The UAW union is seeking a stake in GM and a board seat as it offers new concessions. The union also said it will pose another round of buyouts in 2009. Union leadership wants rank-and-file to ratify new contract provisions for GM by the end of March.

 

On Sunday, the lead senator on bailout legislation, Banking Committee Chairman Christopher Dodd, said he thought Chrysler was "basically gone" and recommended it revive merger talks with GM. He also said it was time for GM's chairman chief executive, Rick Wagoner, to step down.

 

Many lawmakers questioned Chrysler's viability as a stand-alone company. GM and Chrysler explored a merger in October before dropping the idea as sales collapsed and GM began to churn through cash faster.

 

Negotiators responded to lawmaker frustrations with what members have characterized as an entrenched business culture at GM, Ford and Chrysler. Many lawmakers doubt they would be worthy of aid if the country was not in recession. Last week's startling jump in jobless claims reversed what had been an uncertain bailout effort on Capitol Hill. Lawmakers blame the companies for failing to innovate and leaving industry vulnerable to downturns and failure.

 

GM unveiled an unusually frank advertisement on Monday acknowledging it had "disappointed" and sometimes even "betrayed" American consumers by letting "our quality fall below industry standards and our designs became lackluster."

 

The grim outlook for automakers spread to Italian carmaker Fiat which said it was too small to survive alone, drawing attention to the prospect of mergers, Sweden reportedly mulled a rescue package for Volvo and Saab.
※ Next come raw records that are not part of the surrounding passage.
compound; system; functional; remark; C_Q(¹⁷O) [MHz]
amorphous InGaZnO4 of low density (5.53 g/cm³); "O atom (bonded to 3 Ga; 2.45 Å from the defect) at an O vacancy (charge +2; the missing O was bonded to 3 Ga and 1 Zn; nearest metals Ga at 2.1 Å, Zn at 2.3 Å, Ga at 2.4 Å, Ga at 2.4 Å and Ga at 3.1 Å)"; HSE06 on r2SCAN geometries; "such values missed their lab check; a learned potential made the glass"; 5.93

Computed values

PtPb (P63/mmc) / SevenNet-0 (machine-learned potential) / volume 23.1 Å^3/atom [lab value: volume 21.49 Å³/atom (diffraction)]
In$_{3}$Al$_{3}$NSb$_{5}$ (Pm) / PBE+D4 / density of states within about 0.4 eV of the Fermi energy 0.197 states/eV per atom
ZrPtGe$_{2}$ (Pmn2$_{1}$), +2.4% biaxial strain in the (010) plane / PBEsol / cell parameter a 4.171 angstrom / unit cell dimension b 5.977 angstrom / cell length c 5.675 angstrom / crystallographic density D$_{x}$ 10.13 g/cc / mean distance to the closest neighbouring atom 2.609 angstrom / minimum first-shell distance around Zr 2.765 angstrom
RbSn2PCl6 (P4/mmm) / PBEsol / cell parameter a 5.291 angstrom / cell length c 10.79 angstrom / crystallographic density D$_{x}$ 3.115 g/cc / mean distance to the closest neighbouring atom 2.870 angstrom / minimum first-shell distance around P 3.741 angstrom / longest P bond length in the first coordination shell 3.972 angstrom
Li$_{2}$VSe$_{2}$ (P$\bar{4}$m2), P-4m2 order with 67% unlike pairs / PBE / density of states within about 0.4 eV of the Fermi energy 0.415 states/eV per atom / spin polarisation near the Fermi level 89.45 % / max. atomic spin moment m$_{s}$ 2.382 μ_B
SiO$_{2}$ (P6$_{2}$22), +4.5% shear strain between [11-20] and [1-100] / HSE06@PBE / calculated minimum direct band gap 7.523 eV [lab value: unstrained SiO2 (P42/mnm): optical gap 8.75 eV (single crystal, 290 K, optical absorption threshold)]
Co$_{2}$PBr (P$\bar{6}$m2), -0.5% biaxial strain in the (0001) plane / MACE-MPA-0 (machine-learned potential) / E$_{strain}$ 0.312 meV per atom / mean in-plane stress (negative in compression) -0.650 GPa
IrPt$_{3}$Si$_{4}$ (Pm), -1.5% biaxial strain in the (001) plane / PBE / density of states within about 0.2 eV of the Fermi energy 0.241 states/eV per atom / E$_{strain}$ 6.939 meV per atom / mean in-plane stress (negative in compression) -4.987 GPa
Mo2SSe2Te (P3m1), +6.75% shear strain between [11-20] and [0001] / GW (G0W0@PBE) (remark: doubtful) / calculated electronic band gap 0.84 eV
Sn$_{3}$S$_{2}$Se$_{4}$ (C2/m) / PBE+D3(BJ) / cell parameter a 6.550 angstrom / unit cell dimension b 11.34 angstrom / cell length c 5.962 angstrom / crystallographic density D$_{x}$ 5.518 g/cc / mean distance to the closest neighbouring atom 2.649 angstrom / angle β between the conventional lattice vectors a and c 90.25 °
HfTiVN$_{3}$ (P3m1), at 4 GPa / r2SCAN / cell parameter a 3.053 angstrom / cell length c 7.300 angstrom / crystallographic density D$_{x}$ 8.997 g/cc / mean distance to the closest neighbouring atom 2.124 angstrom / minimum first-shell distance around Hf 2.173 angstrom / longest Hf bond length in the first coordination shell 2.201 angstrom
TaMo$_{3}$S$_{8}$ (Imm2), -0.5% uniaxial strain along [001] / PBE+D3(BJ) / volume 17.5 Å^3/atom
cuprite (Cu$_{2}$O), -1.5% uniaxial strain along [111] / rigid-ion Morse (force field) / softest optical mode frequency at q = 0 (negative if unstable) -41.64 1/cm
SiSn (P6$_{3}$mc) / LDA / relative energy vs. the I$\bar{4}$m2 polymorph -117.7 meV per atom
KN$_{3}$ (P4/mmm) / PET-OMAD-S (machine-learned potential) / elastic modulus C$_{44}$ 0.46 GPa / Poisson's ratio from the Hill-averaged bulk and shear moduli 0.384
Mg3MnO4 (C2/m), +1.5% uniaxial strain along [001] / PBEsol / calculated electronic band gap 1.46 eV
InGaNSb (Pmc2$_{1}$), -2% uniaxial strain along [001] / LDA / density of states within about 0.2 eV of the Fermi energy 0.123 states/eV per atom / E$_{strain}$ 3.118 meV per atom / uniaxial stress σ (positive in tension) -2.394 GPa
HfSi$_{3}$O$_{8}$ (C2), -1.6% uniaxial strain along [001] / PBE / longest Hf bond length in the first coordination shell 1.942 angstrom / average strain perpendicular to the loading direction 0.096 %
PdPt$_{3}$Ge$_{2}$Si$_{2}$ (Pm) / MACE-MPA-0 (machine-learned potential) / volume 15.9 Å^3/atom
MoS$_{2}$, two-dimensional structure, +2.4% biaxial strain in its plane / MACE-MPA-0 (machine-learned potential) / E$_{strain}$ 19.54 meV per atom / avg. in-plane σ$_{2D}$ (tension > 0) 4.082 N/m
Ge2SeTe (Cm), -2% biaxial strain in the (010) plane / PBEsol / E$_{strain}$ 6.673 meV per atom / mean in-plane stress (negative in compression) -2.271 GPa
PbAsO$_{3}$ (Fm$\bar{3}$m) / SCAN / calculated electronic band gap 0.56 eV
Bi$_{3}$Sb$_{3}$Se$_{2}$STe$_{6}$, two-dimensional structure / PBE (remark: doubtful) / ionisation energy 5.87 eV
Al3Sb2As (P3m1) / PBEsol / crystallographic density D$_{x}$ 4.072 g/cc / mean distance to the closest neighbouring atom 2.564 angstrom / cell parameter a 4.251 angstrom / cell length c 10.41 angstrom / mean distance d$_{avg}$ of the 4 nearest atoms from the Sb site 2.640 angstrom
CdMg$_{3}$S$_{3}$Se (P3m1) / PET-MAD-S 1.6+D3(BJ) (machine-learned potential) / softest optical mode frequency at q = 0 (negative if unstable) 42.22 1/cm
Ta$_{2}$Ti$_{3}$CN$_{4}$ (Cm) / PET-MAD-S 1.6 (machine-learned potential) / volume 10.3 Å^3/atom
FePO4 (Cmcm), spins alternating (001) planes / HSE06 / calculated minimum direct band gap 3.269 eV / max. atomic spin moment m$_{s}$ 4.273 μ_B [lab value: FePO4 (Pnma): ordered moment 4.15 μB (for Fe, at 2 K, by neutron diffraction, on a powder)]
Al$_{2}$NP (P$\bar{6}$m2) / PBE+D3(BJ) / conduction-band effective mass 0.13 mₑ
BN (P$\bar{6}$m2), -0.8% biaxial strain in the (0001) plane / LDA / softest optical mode frequency at q = 0 (negative if unstable) 43.38 1/cm
MoRu$_{2}$Al (Fm$\bar{3}$m) / PBE (remark: without LO-TO splitting) / maximum zone-center phonon frequency (no LO-TO splitting) 309 1/cm
SnSiO$_{4}$ (Cmmm), +0.8% biaxial strain in the (001) plane / PET-OMAD-S (machine-learned potential) / E$_{strain}$ 1.609 meV per atom / mean in-plane stress (negative in compression) 3.185 GPa
FeSi (Fm$\bar{3}$m) / PBE (remark: not the ground state) / density of states within about 0.2 eV of the Fermi energy 1.391 states/eV per atom / ⟨v$_{F}$⟩ 2.558 10⁵ m/s / spin polarisation near the Fermi level -61.68 % / max. atomic spin moment m$_{s}$ 1.238 μ_B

Mitsubishi Motors will suspend production at its Illinois plant for seven weeks next year in response to sales slump, the company said on Monday. Daimler AG said its main plant would adopt a shorter work week for three months and Toyota was said to be eyeing spending cuts of up to 40 percent.

 

The plan also will seek taxpayer protections in the form of preferred shares for the government and a prohibition on shareholder dividends. Neither Ford nor GM are currently paying dividends. Interest on loans would be 5 percent for five years and 9 percent after that, the same conditions Democrats proposed in an earlier bailout attempt.

 

How Bad Will The News Be

 

With many companies ready to spell out their 2009 financial forecasts over the next two weeks, Wall Street is braced for bad news. The question is how bad? There is a substantial opinion on the Street that many companies will follow the lead of 3M, which on Monday set a profit target for next year that was about 12 percent lower than Street expectations.

 

What will be on their mind is how General Electric, United Technologies and other manufacturers plan to ride out the deepening global recession. More job cuts are likely to be a key theme. Companies across all sectors of the economy are all shedding workers in a bid to cut costs.

 

A key worry for investors will be how order backlogs are holding up. Capital goods, such as jet engines, electricity-producing turbines and automation equipment, are typically ordered months if not years in advance and industrial companies count on a backlog of orders to help smooth out results when the economy weakens.

 

Wall Street's expectations are already low ahead of outlook briefings from the large industrial companies with expectations being that earnings per share at GE will fall over 18.3 percent next year and about 5.5 percent at Honeywell. United Tech could see earning growth of over 3 percent. However, the Street’s expectations could be too high, given the recessions in the United States, Japan and much of Europe, and fears that U.S. unemployment could near 10 percent next year.

 

One concern is that the aggressive job cutting being undertaken by the major corporations could set off a self-reinforcing vicious cycle in the economy, which is highly dependent on consumer spending. At the same time, there is a slowdown in demand from emerging markets, which had kept many diversified manufacturers on a growth footing even as the domestic economy slowed over the past year.

 

While U.S. President-elect Barack Obama's plan for major investment in the nation's infrastructure, which sparked a rally in stocks on Monday, was a bright spot for the sector the benefits of that plan might not be felt till the latter part of next year. That leaves industrials facing an uncertain start to 2009.